I typed in, ‘how to be a humorist,’ and found it located under ‘how to be funny,’ but above ‘you are not a comedian.’ So what am I?
I’m told I’m deep. Usually, I don’t believe it and quietly mock myself for situations where I’m anything but wading in a deep pool. But something happened to me, (I blame higher education for this) I forced myself, despite my inner mind kicking and screaming, the one that insisted shaving a one inch section of hair above each ear, like hairy racing stripes, was a great idea, into thinking that for me to be considered intelligent and Literary, I must be dark. Dark, then translated to Horror, which then translated to deep. So here I am, a deep and dark Horror writer who is constantly in a posthumous rub between who I am and who I think I should be. I wasn’t always like this.
My mom used to compare me to the great humorist, Erma Bombeck, and for most of my life, I took it as a compliment until recently, when I decided to tackle getting a college degree. Then, anything attached to a wifely and motherly of any type was abhorrent—yet I am and have always been a housewife, and a stay-at-home-mom, so another rub.
This kind of search for authenticity while living an unauthentic life has turned into fat. I seek comfort in Culver’s Concrete Turtle Sundaes. I sneak handfuls of gooey caramel popcorn and eat it while I’m taking a bath.
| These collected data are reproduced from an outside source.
Simulation summary

formula	method	remark	0 K thermochemical threshold energy [eV]
negative-ion formation pathway La(OH) + e⁻ → OH⁻ + La in the gas phase	PBE0-D3(BJ)//ωB97X-D3(BJ)	not checked against measurements; an atom's spin-orbit lowering may be too small	3.63
dissociative electron attachment to gas-phase SrCl yielding Cl⁻ and Sr	CCSD(T)//ωB97X-D3(BJ)	not checked against measurements	0.63
gas-phase dissociative ionization e⁻ + GaMe(O2CH) → GaMe⁺ + O2CH + 2 e⁻	ωB97M-V//ωB97X-D3(BJ)	not checked against measurements	10.96
gas-phase dissociative electron attachment e⁻ + Mo(NtBu)2(OH) → Mo(NtBu)2⁻ + OH	ωB97M-V//ωB97X-D3(BJ)	not checked against measurements	3.43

formula; symmetry; theory; energy separation between the spin-up and spin-down valence-band maxima [eV]
YbAl3(BO3)4; R32; DFT-r2SCAN; 0.04
RbNa2BeF6; C2/c; DFT-r2SCAN; 0.01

DFT results

Formula  Case  Functional  Remark  Result
NH3/graphene (one molecule, free-standing sheet, one C6 ring missing, 6 rim C replaced by O)  -  rev-vdW-DF2 on r²SCAN+rVV10 geometries  r2SCAN+rVV10 missed its lab check on the few such cases measured; partly strain, at r2SCAN+rVV10's lattice constant  ΔETS for permeation (vs. free gas) 0.321 eV; activation barrier Ea for the physisorbed species to penetrate the sheet 0.52 eV
one H2O molecule on free-standing monolayer h-BN with a ten-atom hole (two fused rings) whose 8 rim atoms each carry one H  the relaxed defect's two sides differ, and one is called the upper  RPBE-D3(0) on r²SCAN+rVV10 geometries  r2SCAN+rVV10 missed its lab check on the few such cases measured; bonds of the sheet break open; the molecule pulls one of the sheet's atoms from its place; H2 comes free of the sheet; one such state, which may not be the lowest  energy relative to the free gas (dissociated) -0.88 eV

## tetragonal P2Zn3
MACE-MPA-0 (a learned potential that was trained on PBE), at its own relaxed structure and not DFT's results
formation energy: -0.2 eV per atom
observed: formation enthalpy -160 kJ/mol (298 K, thermochemical tables)

## BiVO2(SeO3)2 in P21/c, on the r2SCAN structure
r2SCAN with its own U and V results
calculated band gap: 3.7 eV

## NiSc in Pm-3m
PBE0 results
formation energy: -0.5 eV per atom
observed: formation enthalpy -89.4 kJ/mol (powder, direct synthesis calorimetry)

## BaCuFS in P4/nmm, at the r2SCAN geometry
DD-r2SCANH with spin-orbit coupling results
calculated least direct gap: 3.30 eV
observed: band gap 3.2 eV (298 K, bulk sample, undoped)

## BiClTe in P63mc, at the r2SCAN+rVV10 geometry
HISS results
calculated least direct gap: 2.05 eV
observed: band gap 0.77 eV (an absorption edge that doping may raise slightly, at 5 K, by infrared transmission, on thin flakes)

## zincblende ClCu
BLYP results
remark: of the electrons alone, at long wavelengths
refractive index: 2.25
birefringence: 0.000
observed: refractive index 1.9 (at 10000 nm)

## rutile SnO2 in P42/mnm
r2SCAN results
highest phonon at Γ with LO-TO splitting: 764 cm⁻¹

## β-Na2S2
PBEsol results
volume: 22 Å³ per atom
observed: Na2S2 (R-3m): volume 26.23 Å³/atom (diffraction)

## Cs2SnI6 in Fm-3m
vdW-DF-cx results
formation energy: -0.9 eV per atom

## B12H10O24Zn in P21/c
LAK results
formation energy: -2.0 eV per atom

## C15 V2Zr
B3LYP results
remark: in its own antiferromagnetic order
net magnetic moment: 0.0 μB per atom

## BiClCu3O8Se2 francisite, at the r2SCAN+rVV10 geometry
r2SCAN+rVV10 with independent particles and r2SCAN+rVV10's gap results
remark: at long wavelengths
refractive index: 2.24
birefringence: 0.103

## N8Si5Sr2 in Pmn21
HSE06 results
volume: 12 Å³ per atom

## alpha-CaN2Si
r2SCANh results
calculated least direct gap: 4.75 eV
observed: optical gap 4.16 eV (orthorhombic, powder, diffuse reflection spectrum)

## LiO8V3 in P21/m
RPBE results
remark: without LO-TO splitting
highest zone-center phonon frequency: 1015 cm⁻¹

## inverse spinel CoFe2O4 in Imma
HSEsol results
calculated band gap: 1.8 eV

DFT results

Pa3Co20B6 [Fm-3m], (111) surface; r2SCAN; surface energy σ: 2.0 J/m^2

{"compound": "W2MoGeSi5", "space_group": "Cm", "method": "PBEsol", "mean distance from W to its 10 nearest neighbours [Å]": 2.628, "mean distance from Mo to its 10 nearest neighbours [Å]": 2.623}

That’s the other thing I do I take hot baths all of the time. I’m in the ol’ sulk n’ soak from January to the beginning of March.
I suppose not fitting into my clothes has made me reconsider my lifestyle and a change in my writing style. This led me into Blogging (simply writing down the words sends my Horror-ist persona screaming to the dark corners of the Starbucks that has established a store in a prime location on my soul, directly in route to my heart). Blogging. I’m a blogger. I blog now.
Anyway, as I blog, I find I’m happier. I feel energized and like my old self, again. I can write whatever flows from my pen without having to listen to the soundtrack of “Stranger Things” to get me going. Huh. Could the advice passed down from every mother, everywhere, be right? The best thing to be is yourself?
I don’t know if I’m a Satirist, though I love to read it and I seem to find that certain gravities have a smidge of hilarity to them. I don’t know.
What I’m discovering is that for the first time since I was a teenager, I’m enjoying writing again, and that’s not something I’m ready to bully myself out of yet.